Shift Registers are Important

I started out this week's lap looking at my options. I had a RS232 shifter board kit. Interesting, but that's mostly a bunch of boring soldering. I just received a cool new Arduino Duemilanove! Sweeter than sweet, but I don't have the required version of AVR-GCC installed (you need 4.3.3 for the ATmega328 due to a bug in older versions - I currently run AVR-GCC version 4.3.0). Compiling software is not how I planned on spending my Saturday, so nixed. The 16x2 LCD display I bought to monkey around with sounded pretty good.  Figured it should be fun figuring out how to display something childish and dirty to the little guy!
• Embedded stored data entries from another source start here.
Simulation summary

According to DFT (r2SCAN), CuZnMo₂O₈ (P1, No. 1) has a G of 25.1 GPa, a Young's modulus E of 67.1 GPa, a negative ratio of transverse to axial strain of 0.34, a calculated density of 4.34 g/cm³, a bulk modulus B of 62.0 GPa and a universal elastic anisotropy index of 0.63.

First-principles data

Pr2CoScO6 [P21/c, No. 14]
functional: r2SCAN
atomic volume: 12 Å³/atom

Ra4AuHg2Tl [P4/mmm]
functional: PBE
atomic volume: 40 Å³/atom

Simulation summary

TaNb5C6 (P-3m1), Si_C defect (site 3 of 3), substitution level 1/24 | hybrid DFT (HSE06) | density of electronic states g(E) within roughly 0.4 eV on either side of the Fermi level 0.284 states/eV per atom
Nb14FePt (P4/mmm) | hybrid DFT (HSE06) | density of electronic states g(E) within roughly 0.4 eV on either side of the Fermi level 0.674 states/eV per atom
Ca2Au4Ga3Sn (P-4m2), neutral V_Au defect (site 2 of 3), 30-atom supercell | DFT (r2SCAN) | density of electronic states g(E) within roughly 0.4 eV on either side of the Fermi level 0.398 states/eV per atom
Rh3CuAl2 (P4/mmm) | vdW-DF-cx | density of electronic states g(E) within roughly 0.4 eV on either side of the Fermi level 0.592 states/eV per atom
La3Al2O7 (I4/mmm), Sr_La defect (9-fold site), substitution level 1/12 | DFT-PBEsol (remark: doubtful) | density of electronic states g(E) within roughly 0.4 eV on either side of the Fermi level 0.179 states/eV per atom
YPb3 (Pm-3m) | LDA (VWN) (remark: doubtful) | density of electronic states g(E) within roughly 0.4 eV on either side of the Fermi level 0.532 states/eV per atom
Ti4P3 (I-43d) | v2-sregTM | density of electronic states g(E) within roughly 0.4 eV on either side of the Fermi level 0.689 states/eV per atom
Y5Sn3 (P63/mcm), Sb substituting for Sn, 1 in 12 | HSE12s | density of electronic states g(E) within roughly 0.4 eV on either side of the Fermi level 0.519 states/eV per atom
Computed values

Tersoff (force field) run on trigonal Si₅C₃(11-20) in P3m1, 6.3 Å thin film finished: surface energy = 1.75 J/m²
HSE run on La2Rh2Pd in P4/mbm, (100) surface, 11.0 Å film (remark: doubtful: it includes the strain energy of another functional's geometry) finished: surface energy = 1.01 J/m²
GGA-PBEsol run on monoclinic TaNb₂Al₉(1 0 0) in C2/m, 8.6 Å thin film finished: surface energy = 2.44 J/m²
PET-OMat-S+D3(BJ) (machine-learned potential) run on CsAlH2 in Cmcm, (100) surface, 14.8 Å film finished: surface energy = 0.39 J/m²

Computed values

clean Si(001)-(2×1) surface, band of the symmetric Si-H stretch of SiH2 bonded to Si (one mode per cell) at the reacting site after the step Si2H6(g) → Si2H5* + H* (at the two atoms of one dimer (bare Si and bare Si)), 2.4 nm² cell; GGA-PBEsol (remark: the product may have lower forms); average bond length for the stretching mode 1.504 Å
(101) surface of α-cristobalite SiO2 with 4.9 Q³ silanols/nm², band of the symmetric C-H stretch of CH2 bonded to two C (mixed with the symmetric C-H stretch of CH3 bonded to C; one mode per cell) at the reacting site after the step O-H* + Si(nPr)Cl3 → O-Si(nPr)Cl2* + HCl, 1.6 nm² cell; r2SCAN+rVV10 (remark: the product may have lower forms); average bond length for the stretching mode 1.096 Å; Cartesian harmonic force constant k coupling the two atoms along their bond 29.1 eV/Å²; proportion of the band due to the named motion 67 %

Simulation summary

crystal, symmetry, theory, result
La2PtS, R-3m, r2SCAN+rVV10, mean La Bader volume 22.2 Å^3; mean Pt Bader volume 33.0 Å^3; mean S Bader volume 29.7 Å^3
Br7Mn2Tl2, "P-1, #2", r2SCAN+U+rVV10, mean Tl Bader volume 29.8 Å^3; mean Mn Bader volume 12.9 Å^3; mean Br Bader volume 35.8 Å^3
C10H10CoN12O2, "P21/c, #14", r2SCAN+rVV10, mean Co Bader volume 9.4 Å^3; mean C Bader volume 8.8 Å^3; mean O Bader volume 17.6 Å^3; mean N Bader volume 13.5 Å^3; mean H Bader volume 4.3 Å^3
Tl2PdF8, C2/m, r2SCAN, mean Tl Bader volume 14.7 Å^3; mean Pd Bader volume 14.5 Å^3; mean F Bader volume 14.1 Å^3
Calculated properties

With HSE06, we obtain for C6Ta3Ti2W (space group P-3m1) (+0.5% uniaxial strain along [11-20]) a density of states N(E) averaged over approximately E_F ± 0.4 eV of 0.259 states/eV per atom, a ΔE vs. the undeformed cell of 0.449 meV per atom and a longitudinal stress in uniaxial tension (+) or compression (−) of 2.722 GPa.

Knowing practically nothing about the display, I started with a close examination of the hardware. Nothing dramatic, besides the display screen, the only other outstanding feature on the display was 16 solder pads on the edge. To figure out which pad was for what, I consulted the data sheet - and almost fell asleep! OK, from an EE perspective, all that stuff is interesting, but I thought this was not quite the right doc to start with. Too low, like in the freakin weeds low-level. Being the impatient pragmatist, I want to see working examples and overviews first, and then later on maybe we can put a microscope on in to scope out the bit plumbing. I found better (better, I mean because I could at least identify what was useful) info on the manufacturer's sheet. Found out I have 8 data lines, power (Vcc, Vss), some adjustment inputs, register select and read/write controls, not to mention some ambiguously labeled control input called "enable" (insert Spock sound byte: 'fascinating!'). I think I may understand what most of these might do. Now was the time to dig deeper though, since I didn't have enough to go on yet.

When ferreting out more info on the unit, I discovered that the HD44780 character display seems to be a defacto standard. This means many different manufacturers make character displays, using the same basic interface. This is a good thing. Why? Well because this means I will likely never need to read the datasheet ever again, since many engineers have already done this and documented the living dogshit out of it prior to my arrival. Have I mentioned that at this point I felt all mushy and awkward toward Peter Ouwehand for having an entire site dedicated to HD44780 character displays? I'm gonna send him a fruit bastket just for saving us from that nasty datasheet. He has examples! Examples!

I jumped quickly to a linked AVR example. For whatever reason, the first thing to leap out at me was the 10K trimmer required for the contrast adjustment. Luckily, after digging through my stuff I found that my arduino kit included a 10K trim pot. Why the 74HC164 interface IC on there didn't register in my consciousness first is an utter mystery. It did eventually though. And when I finally figured out what "serial in, parallel out shift register" means I knew my day was destined for shortness. Yep, the 74HC164 takes serial input and then outputs to a parallel device. This whole time I guess I had assumed the LCD display somehow used serial I/O. I imagine the datasheet may have had this info somewhere between all the clock timing specs and register state bitmaps, but really just seeing 8 data I/O pins should have tipped me off! Hey well I do learn eventually.

Without a shift register, I was pretty much done. Ordering one right now so we can do this up later. I spent the rest of my project time soldering up the RS232 shifter board. Looking great! Except I couldn't find my dikes to snip the legs. So tune in next week! Does Chuck find his dikes? Will he also notice that the example uses a dissimilar AT90S2313 micro? Will he reread the evil datasheet and slip into a coma? Why is there a pizza in the first picture of this blog? The suspense! Have a great week, and happy hacking everyone.